Institutional Investor’s Group Seeks to Steer High-Level Investments and Policy Action to Climate Change Orientation

22.11.2006

The Institutional Investor’s Group on Climate Change , formed a year ago, released a statement on 3 October in cognition of their responsibilities in relation to climate change. It promises to incorporate climate change considerations in inves tment decisions and research, noting that “current investment research, analysis and decision-making and shareholder ownership activities do not fully reflect the risks and opportunities presented by global climate change.”

Institutional investors are coming to realise their relationship to the dangers and opportunities posed by climate change. In their roles and responsibilities managing pension and insurance funds, long-term risks and trends have a direct bearing on their decisions.

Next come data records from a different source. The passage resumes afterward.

Estimates, from a fitted model

# ML-estimated bulk modulus K [GPa]; ML-estimated thermal conductivity [W/m·K]
SrTaF7, 46.7 1.5
La0.9Ca0.1MnO3, 137 6.3
GdSn5, 55 19
Rb2MoO3, 42.0 2.1
Bi7Ir3, 105 2.4
Cd2TeO, 60 1.7
ZrZn0.8896Ni0.0774, 106 14
LaIn0.6Al0.4O3, 161 3.3
MgSiCl6, 17.7 1.6
CuIS2, 30.5 2.1
Zn0.28Be0.72Te, 59 14
GdRb, 8.7 5.3
TiBe4Se, 119 16
Sr2Y2Ga (space group C2/c), 29.1 2.0
Zn(CO)2, 61 3.4
hexagonal Nb2P0.3As0.7C (space group #194), 220 27
YbSr2NO6, 100 2.3
Ca0.6Sr0.4Co1.9As2, 62 13
Ta2InC, 206 30
Ge0.58Sn0.42O2, 213 34
K1.05Na0.95MgC2O6, 56 2.3
Cr2Sb (space group P-31m), 94 8
Cs6Nb3Zn3Si2F35, 22.4 0.79
hexagonal Sr2CdSb2 (space group #194), 37.5 1.0
Sb0.15P0.85, 32.8 7.2
Na2N, 30.5 4.5
CaNb6, 133 20
K2W4O13, 97 3.3
Na0.98Fe0.7Co0.3O2, 131 4.9
Ba3BeIrO6, 104 1.9
Sb2ScF5, 36.0 11
SrI0.9Br0.1F, 32.1 1.3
Crystal  Space group  Case  Method  Energy of formation [eV]
Dy₂Ir₂Be  C2/c  neutral Dy monovacancy, Dy-rich regime  ML-r2SCAN  3.42
Pr4Cu3Bi8  P-4m2  neutral Cu vacancy, Cu-rich  ML-r2SCAN  0.11
Y₃TiN₄  Pm3̄m  neutral N monovacancy, N-rich regime  ML-r2SCAN  3.46
Ba₃Sc₂O₇  I4/mmm  neutral Ba monovacancy, Ba-rich regime  ML-r2SCAN  7.78
Li2CuO2  Immm  neutral O vacancy, O-rich  ML-r²SCAN+U  3.62
Sr₃Ca₃Zn₁₃GeAu  F4̄3m  neutral Ca monovacancy, Ca-rich regime  ML-r2SCAN  1.60
K3NaGa4O8  P21  neutral O vacancy, O-rich  ML-r2SCAN  4.27
MgMn(BO₃)₂  R3̄  neutral O monovacancy, O-rich regime  ML-r²SCAN+rVV10  3.87
Cs2TlAs  Amm2  neutral As vacancy, As-rich  ML-r2SCAN  1.50
Ba₃Lu₃Si₂B₃O₁₆  P1̄  neutral B monovacancy, B-rich regime  ML-r2SCAN  9.81
EuSnP  P4/nmm  neutral Sn monovacancy, Sn-rich regime  ML-r²SCAN+rVV10  1.29
NbTaC2  P4/mmm  neutral Ta vacancy, Ta-rich  ML-r2SCAN  3.16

Estimates, from a fitted model

# ML-estimated band gap [electron-volts]; ML-estimated average volume per atom [Å³ per atom]; ML-estimated Debye temperature [kelvins]; ML-estimated formation enthalpy [eV/atom]; ML-estimated optical dielectric constant
LaSi0.6Fe3.4P12: 0.26 14.38 670 -0.58 20.1
calcium tin selenide Ca2SnSe4: 1.67 29.1 210 -1.42 5.4
tetragonal Sb0.7Cu3As0.3S4 (I-42m): 0.98 19.29 310 -0.28 9.9
Ag4Ge2S11Sc2Zn2: 2.28 20.8 270 -0.87 6.2
dysprosium zirconium selenide Dy2ZrSe5: 0.90 22.8 250 -1.88 9.9
AlAs3F9Nb3: 1.53 15.72 300 -2.51 5.1
potassium cesium fluoride K0.08Cs0.92F: 9.59 26.7 170 -2.87 2.18
rhodium cobalt arsenide Rh0.03Co0.97As2: 0.44 15.38 470 -0.32 30.4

{"formula": "Al-Ca-B-O glass (cation ratio Al:Ca:B = 74:15:11)", "xc": "ML-r²SCAN+rVV10", "remark": "a learned potential made the glass", "mass density ρ_m [g/cm^3]": 2.94}
{"formula": "B-La-Si-O glass (cation ratio B:La:Si = 67:22:11)", "xc": "ML-r²SCAN", "remark": "a learned potential made the glass", "static relative permittivity": 8.3}
{"formula": "monoclinic ScSbO4", "sg": "#13", "case": "Mg_Sc", "xc": "ML-r²SCAN with HSE06 band edges", "remark": "further charges may be stable", "transition level ε(-1/0) measured from the VBM [eV]": 1.24}
{"formula": "Si-Na-Ba-P-O glass (cation ratio Si:Na:Ba:P = 66:21:8:5)", "xc": "ML-r²SCAN+rVV10", "remark": "a learned potential made the glass", "elastic modulus (E) [GPa]": 51.5}
{"formula": "TiB2/In2AsP(001) interface", "xc": "ML-r²SCAN with HSE06 band edges", "remark": "this method failed a lab check", "Φ_Bn [eV]": -0.04}
{"formula": "rhombohedral AcTlTe2", "sg": "#166", "xc": "ML-HSE06", "high-frequency dielectric constant": 7.75}
{"formula": "Cr(110) on berlinite-structured GaPO4(01−12)", "xc": "ML-r²SCAN+rVV10", "remark": "this method failed a lab check", "work of separation [J/m2]": 2.05}
{"formula": "monolayer WSSe (S side down) on VTe2", "xc": "ML-r²SCAN+rVV10 with HSE06 band edges", "remark": "this method failed a lab check", "Φ_Bn [eV]": 0.84}
{"formula": "Tl9NdTe6", "sg": "I4/m", "case": "(101) surface", "xc": "ML-r²SCAN+rVV10", "remark": "4f levels left out", "ionization potential (IP) [eV]": 4.33}
{"formula": "monoclinic Sc5TlS8", "sg": "#12", "xc": "ML-r²SCAN+rVV10", "remark": "without LO-TO splitting", "highest Γ-point phonon frequency [cm-1]": 384}
{"formula": "trigonal La6As6Ru6Pt(11-21)", "sg": "#147", "xc": "ML-r²SCAN+rVV10", "electron work function [eV]": 3.50}
{"formula": "monoclinic Ga4AcAs6", "sg": "#10", "xc": "ML-r²SCAN+rVV10", "elastic shear modulus [GPa]": 35.1}
{"formula": "InAs0.75Sb0.25/InAs0.4375P0.5625 on InP(001)", "xc": "ML-HSE06 with spin–orbit coupling", "remark": "this method failed a lab check", "conduction-band offset (InAs0.4375P0.5625 minus InAs0.75Sb0.25) [eV]": 0.19}
{"formula": "monoclinic Fe2PbO6", "sg": "#12", "case": "Fe_i", "xc": "ML-r²SCAN with HSE06 band edges", "remark": "further charges may be stable", "transition level ε(0/+1) measured from the VBM [eV]": 1.55}
{"formula": "Ta-Si-Na-In-O glass (cation ratio Ta:Si:Na:In = 67:13:13:7)", "xc": "ML-r²SCAN with HSE06's shift", "remark": "a learned potential made the glass; this method failed a lab check", "estimated Tauc gap [eV]": 4.75}
{"formula": "Si0.875Sn0.125/Si0.25Ge0.75 heterostructure, pseudomorphic on Si(001)", "xc": "ML-HSE06 with spin–orbit coupling", "remark": "this method failed a lab check", "conduction-band offset (Si0.25Ge0.75 minus Si0.875Sn0.125) [eV]": 0.31}
{"formula": "non-crystalline Fe-B-Hf (32 at.% B and 18 at.% Hf, balance Fe)", "xc": "ML-r²SCAN", "remark": "a learned potential made the glass; the modulus is about 15% above a fully relaxed glass's", "elastic modulus (E) [GPa]": 180}
{"formula": "Al0.1875Ga0.8125As/In0.0625Ga0.9375As heterostructure, pseudomorphic on GaAs0.375P0.625(001)", "xc": "ML-HSE06 with spin–orbit coupling", "remark": "this method failed a lab check", "conduction-band offset (In0.0625Ga0.9375As minus Al0.1875Ga0.8125As) [eV]": -0.19}
{"formula": "triclinic Lu2Ge2O7", "sg": "#2", "xc": "ML-r²SCAN", "hole effective mass [m_0]": 10.7}
{"formula": "tetragonal SnMoTi", "sg": "#139", "xc": "ML-r²SCAN", "electrical resistivity at 300 K [μΩ·cm]": 39.8}
{"formula": "ZrO12/CdZnTe2(001) interface", "xc": "ML-r²SCAN", "specific interfacial energy [J/m2]": -0.23}
{"formula": "Te-Se-In glass (16 at.% Se and 15 at.% In, balance Te)", "xc": "ML-r²SCAN with HSE06's shift", "remark": "a learned potential made the glass; this method failed a lab check", "estimated Tauc gap [eV]": 0.66}
{"formula": "monoclinic Sc2Te2Se", "sg": "#12", "xc": "ML-r²SCAN+rVV10", "estimated E_gap [eV]": 0.38}
{"formula": "Y2V2O7", "sg": "P1", "xc": "ML-HSE06", "high-frequency dielectric constant": 4.77}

A fitted model's guesses for materials that may not exist (not calculations):

| crystal | space group | method | phonon-limited resistivity at 300 K [μΩ cm] |
|---|---|---|---|
| YHfZr2Mn8 | R3m | ML-PBEsol | 101 |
Within ML-r²SCAN+SOC, monoclinic CsLiCdO2 [C2/m] is found to have a k-linear spin-splitting coefficient of the valence band of 0.000 eV Å. RbIr2CuSe3S [Cmcm] was studied in ML-r²SCAN+SOC, where its k-linear spin-splitting coefficient of the valence band equals 0.000 eV Å. Within ML-r²SCAN+SOC, K8Ba3Sr3HfF24 [P21/c] is found to have a k-linear spin-splitting coefficient of the valence band of 0.000 eV Å. NaLi7Te8As8 [Pnc2] was studied in ML-r²SCAN+SOC, where its k-linear spin-splitting coefficient of the valence band equals 0.202 eV Å. triclinic C6H24F2N12O10P2 [P1] was studied in ML-r²SCAN+SOC, where its k-linear spin-splitting coefficient of the valence band equals 0.024 eV Å. Within ML-r²SCAN+SOC, MoSb2O6 [P-1] is found to have a k-linear spin-splitting coefficient of the valence band of 0.000 eV Å. Within ML-r²SCAN+SOC, tetragonal Sn4CaS5 [I4] is found to have a k-linear spin-splitting coefficient of the valence band of 0.594 eV Å. Within ML-r²SCAN+SOC, monoclinic MgGa2SnP4 [P21/m] is found to have a k-linear spin-splitting coefficient of the valence band of 0.000 eV Å. Within ML-r²SCAN+SOC, rhombohedral Cd3SiO5 [R3m] is found to have a k-linear spin-splitting coefficient of the valence band of 0.076 eV Å. Within ML-r²SCAN+SOC, triclinic RbLi8MnIn7Se16 [P1] is found to have a k-linear spin-splitting coefficient of the valence band of 0.100 eV Å. Within ML-r²SCAN+SOC, monoclinic YAgSe2 [P21/c] is found to have a k-linear spin-splitting coefficient of the valence band of 0.000 eV Å. monoclinic NaAgZn2Cl6 [C2/c] was studied in ML-r²SCAN+SOC, where its k-linear spin-splitting coefficient of the valence band equals 0.000 eV Å. Within ML-r²SCAN+SOC, monoclinic N2S3O2 [C2/c] is found to have a k-linear spin-splitting coefficient of the valence band of 0.000 eV Å. PbSeO3 [P21/m] was studied in ML-r²SCAN+SOC, where its k-linear spin-splitting coefficient of the valence band equals 0.000 eV Å. monoclinic YLu3O6 [P21/m] was studied in ML-r²SCAN+SOC, where its k-linear spin-splitting coefficient of the valence band equals 0.000 eV Å. Within ML-r²SCAN+SOC, monoclinic KCaTaS4 [P21/m] is found to have a k-linear spin-splitting coefficient of the valence band of 0.000 eV Å. rhombohedral ordered LiBr0.2Cl0.8 [R-3m] was studied in ML-r²SCAN+SOC, where its k-linear spin-splitting coefficient of the valence band equals 0.000 eV Å. tetragonal TlBa2AcF8 [I-4m2] was studied in ML-r²SCAN+SOC, where its k-linear spin-splitting coefficient of the valence band equals 0.089 eV Å. KLiSO4 [P1] was studied in ML-r²SCAN+SOC, where its k-linear spin-splitting coefficient of the valence band equals 0.058 eV Å. Within ML-r²SCAN+SOC, monoclinic La2InAlO6 [C2/m] is found to have a k-linear spin-splitting coefficient of the valence band of 0.000 eV Å. rhombohedral Na2Pd(OH)6 [R-3] was studied in ML-r²SCAN+SOC, where its k-linear spin-splitting coefficient of the valence band equals 0.000 eV Å. Within ML-r²SCAN+SOC, orthorhombic (NO2)NbF6 [Pnma] is found to have a k-linear spin-splitting coefficient of the valence band of 0.000 eV Å. rhombohedral Ta3Ag9Po3P2Se10 [R3m] was studied in ML-r²SCAN+SOC, where its k-linear spin-splitting coefficient of the valence band equals 0.263 eV Å. Within ML-r²SCAN+SOC, trigonal CsAgIn2Br8 [P-3] is found to have a k-linear spin-splitting coefficient of the valence band of 0.000 eV Å. Within ML-r²SCAN+SOC, orthorhombic Ba3MgGe2 [Ibam] is found to have a k-linear spin-splitting coefficient of the valence band of 0.000 eV Å. Within ML-r²SCAN+SOC, monoclinic KH3Au2S [P21/c] is found to have a k-linear spin-splitting coefficient of the valence band of 0.000 eV Å. Within ML-r²SCAN+SOC, monoclinic NaYMg2S4 [P2/m] is found to have a k-linear spin-splitting coefficient of the valence band of 0.000 eV Å. Within ML-r²SCAN+SOC, CsAsO3 [Pnma] is found to have a k-linear spin-splitting coefficient of the valence band of 0.000 eV Å. Within ML-r²SCAN+SOC, tetragonal K3Na3Ga4As6 [P-4m2] is found to have a k-linear spin-splitting coefficient of the valence band of 0.090 eV Å. Within ML-r²SCAN+SOC, orthorhombic AuP [Imma] is found to have a k-linear spin-splitting coefficient of the valence band of 0.000 eV Å. Cu2ZnTiSe4 [I-42m] was studied in ML-r²SCAN+SOC, where its k-linear spin-splitting coefficient of the valence band equals 0.130 eV Å. Within ML-r²SCAN+SOC, monoclinic MgSnGeO5 [C2/c] is found to have a k-linear spin-splitting coefficient of the valence band of 0.000 eV Å.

15 institutional investors signed the statement on 3 October, who collectively manage £850 million(€1.27 billion) worth of assets, according to the Financial Times.

Further to making climate - friendly investment decisions, the institutional investors group pledges to use its influence to “encourage governments to adopt policies that provide incentives to reduce greenhouse gas emissions.” It calls for governments to “establish a policy framework that sets clear and challenging yet achievable international targets for greenhouse gas emissions reductions for the short, medium and long-term that will enable atmospheric concentrations of greenhouse gases to be stabilized at a level that averts the most significant risks of climate change, and that provides the necessary mechanisms and institutions for the delivery of these targets.”

The group has been brought together by ‘The Climate Group,’ a London based NGO striving to put climate change action high on business and government agendas. New recruits to the group include Chris Walker, Swiss Re’s head of sustainability business development, who has taken on an 18 month secondment based in New York, and Chris Leigh, who was head of national climate change policy at the UK’s Department for Environment, Food and Rural Affairs, also on secondment.